**AIM OF THE TASK**
Your answer must hold only the lines below from the line containing "When cubic TlBa₂NbO₆" through the line containing "In experiments on", each reproduced exactly.

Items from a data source
┄┄┄┄┄┄┄┄┄┄
When triclinic Mo₃Se₂I₂ (P1) is calculated with r2SCAN, the atomic volume is 25.1 Å³/atom.
When cubic TlBa₂NbO₆ (Fm3̄m) is calculated with r2SCANh, the atomic volume is 14.8 Å³/atom.
In experiments on MnSe (P63mc), the volume is 24.70 Å³/atom (diffraction). We ran r2SCAN+rVV10 on cubic MnSe (P4̄3m) and found that its atomic volume is 25.3 Å³/atom.
When trigonal Rb₃AuBrF₃ (P3m1) is calculated with r2SCAN, the atomic volume is 26.7 Å³/atom.
We ran r2SCAN+rVV10 on hexagonal W₃ReC₃ (P6₃mc) and found that its atomic volume is 11.0 Å³/atom.
We ran r2SCAN+rVV10 on FeClF2 (P4212) and found that its atomic volume is 16.6 Å³/atom.
In the lab, CsH (Fm-3m) shows a volume of 32.40 Å³/atom (diffraction). When CsCl-type CsH (Pm-3m) is calculated with r2SCAN, the atomic volume is 27.7 Å³/atom.
When TaIr3 (Pm-3m) is measured, the volume is 14.70 Å³/atom (diffraction). When L12 TaIr3 (Pm-3m) is calculated with r2SCAN, the atomic volume is 14.8 Å³/atom.
When rhombohedral Mg₅Pt₂Sn (R3̄m) is calculated with r2SCAN, the atomic volume is 18.3 Å³/atom.
We ran PBEsol on YCr4Fe8 (I4/mmm) and found that its atomic volume is 11.8 Å³/atom.
We ran r2SCAN on Ni9Bi (P4/mmm) and found that its atomic volume is 13.3 Å³/atom.
We ran PBE on orthorhombic Cs₂Na₂SnSe₄ (Ibam) and found that its atomic volume is 36.9 Å³/atom.
In the lab, Mo3Pt (Pm-3n) shows a volume of 15.50 Å³/atom (diffraction). When Mo3Pt (P63/mmc) is calculated with r2SCAN, the atomic volume is 15.5 Å³/atom.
┄┄┄┄┄┄┄┄┄┄
**SOLVED EXERCISE**
When cubic TlBa₂NbO₆ (Fm3̄m) is calculated with r2SCANh, the atomic volume is 14.8 Å³/atom.
In experiments on MnSe (P63mc), the volume is 24.70 Å³/atom (diffraction). We ran r2SCAN+rVV10 on cubic MnSe (P4̄3m) and found that its atomic volume is 25.3 Å³/atom.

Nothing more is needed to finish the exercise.